TASK DESCRIPTION:
In the libstdc++ patch email thread, what name is given to the separate function that the constexpr loop from _M_use_local_data() was split out into?

PAGE EXTRACT:

[PATCH] libstdc++: Ensure active union member is correctly set

Nathaniel Shead nathanieloshead@gmail.com
Fri Sep 29 16:29:06 GMT 2023


On Fri, Sep 29, 2023 at 04:06:33PM +0100, Jonathan Wakely wrote:
> On Fri, 29 Sept 2023 at 10:32, Jonathan Wakely <jwakely@redhat.com> wrote:
> > > Thanks for the comments, here's an updated version of the patch.
> > > Bootstrapped and regtested on x86_64-pc-linux-gnu.
> >
> > Great, I'll get this committed today - thanks!
> 
> That's done now.
> 

Thanks!

> > >
> > > I'll note that there are some existing calls to `_M_use_local_data()`
> > > already used only for their side effects without a cast to void, e.g.
> > >
> > >       /**
> > >        *  @brief  Default constructor creates an empty string.
> > >        */
> > >       _GLIBCXX20_CONSTEXPR
> > >       basic_string()
> > >       _GLIBCXX_NOEXCEPT_IF(is_nothrow_default_constructible<_Alloc>::value)
> > >       : _M_dataplus(_M_local_data())
> > >       {
> > >         _M_use_local_data();
> > >         _M_set_length(0);
> > >       }
> > >
> > > I haven't updated these, but should this be changed for consistency?
> >
> > Yes, good idea. I can do that.
> 
> I started to do that, and decided it made more sense to split out the
> constexpr loop from _M_use_local_data() into a separate function,
> _M_init_local_buf(). Then we can use that for all the places where we
> don't care about the return value. That avoids the overhead of using
> pointer_traits::pointer_to when we don't need the return value (which
> is admittedly only going to be an issue for -O0 code, but I think it's
> cleaner this way anyway).

DATASET CONTENT:
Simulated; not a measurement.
{"formula": "La2Si3O9", "space_group": "C2/m", "property": "refractive index and optical absorption", "method": {"name": "r²SCAN by independent particles, moved to HSE06's gap, without excitons, local fields, phonons or spin–orbit coupling", "program": "dft", "known_error": "In our tests on 54 crystals with direct gaps over 1.2 eV, it missed the refractive index measured below the gap by 3% on average, while Abbe numbers were about a quarter too high, and absorption near the edge was often only half the measured."}, "notes": ["r²SCAN misplaces the f levels of La, so the transitions from or to them are unreliable.", "The onsets share the error of HSE06's gap. In our tests on 19 crystals other than halides to which it gave over 6 eV, HSE06 missed the measured gap, mostly an edge of absorption, by 0.65 eV on average, and was usually too narrow.", "Coordinates of k are in the reciprocal axes of the conventional cell.", "The remaining notes are on the crystal's structure and ground state.", "The gap in r²SCAN is typically 20 to 30% too narrow, by our tests."], "caution": "The crystal's structure or ground state is in some doubt; see the notes after the results.", "structure": {"cell": {"a": 16.621, "b": 5.489, "c": 7.393, "beta": 111.34}, "sites": [["La", "4i", 0.1135, 0, 0.7141], ["La", "4i", 0.2102, 0, 0.3296], ["Si", "4g", 0, 0.2367, 0], ["Si", "4i", 0.3314, 0, 0.9566], ["Si", "4i", 0.4316, 0, 0.5732], ["O", "4h", 0, 0.2976, 0.5], ["O", "4i", 0.0222, 0, 0.1703], ["O", "4i", 0.2635, 0, 0.7375], ["O", "4i", 0.2877, 0, 0.1155], ["O", "4i", 0.4761, 0, 0.8238], ["O", "8j", 0.1083, 0.2541, 0.0134], ["O", "8j", 0.1436, 0.2792, 0.4876]], "relaxed_in": "r²SCAN", "starting_structure": "a calculated one from the Materials Project"}, "values": {"refractive_index_at_long_wavelengths": 1.85, "electronic_permittivity": 3.43, "refractive_index_at_589_nm": 1.87, "refractive_index_at_589_nm_by_polarisation": {"at 43° from c": 1.84, "along b": 1.87, "at 22° from a": 1.9}, "birefringence_at_long_wavelengths": 0.054, "birefringence_at_589_nm": 0.057, "abbe_number": 61, "onset_of_direct_absorption_at_1_per_μm_eV": 6.57, "onset_above_band_gap_eV": 0.18, "onset_of_direct_absorption_at_10_per_μm_eV": 6.76, "direct_absorption_at_589_nm_per_μm": 0, "efficiency_of_an_ideal_solar_cell_0.5_μm_thick_by_direct_absorption_percent": 0.0}, "ground_state": {"method": "r²SCAN", "program": "dft", "energy_above_hull_meV_per_atom": 72, "magnetic_order": "none"}, "notes_on_the_results": {"notes": ["Every transition is moved up by 1.26 eV, which makes the least direct gap 6.39 eV, as in HSE06. That is also its band gap.", "The transition across r²SCAN's least direct gap, at the zone-boundary point k = (1, 0, 0), is forbidden or nearly so: its Kane energy 2|p|²/m is under 0.01 eV. The first transition at that point whose mean Kane energy is 1 eV or more lies 1.82 eV higher.", "Some polarisation reaches 1 per μm at 6.54 eV, and at 6.72 eV all of them do, a spread of 0.18 eV. The first polarisation lies along b and the last at 39° from c, 90° apart.", "Up to 13 eV, the mean ε₂, smoothed by 0.1 eV, has peaks of 1.9 at 7.6 eV and 4.8 at 10.7 eV.", "The remaining notes are on the crystal's structure and ground state.", "The crystal's relaxation began in space group P-1 with 28 atoms in the primitive cell, and ended within 0.03 Å of the higher symmetry of space group C2/m.", "Another structure of this formula, one from the Materials Project in space group P6_3/m, lies 29 meV per atom below the crystal."]}, "run_times": {"this_property": ["HSE06 single point with band energies (28 atoms, 16 k-points, bands at 4 k-points): 19 s on 16 vCPUs (AMD EPYC).", "r²SCAN single point with independent-particle optics (28 atoms, 60 k-points, 209 bands, k·p interpolation between the k-points): 47 s on 16 vCPUs (AMD EPYC).", "r²SCAN single point with independent-particle optics (28 atoms, 60 k-points, 1 k-point for the optics, 97 empty bands): 19 s on 16 vCPUs (AMD EPYC).", "Together these used 23 vCPU-minutes."]}}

EXERCISE ANSWER:
_M_init_local_buf()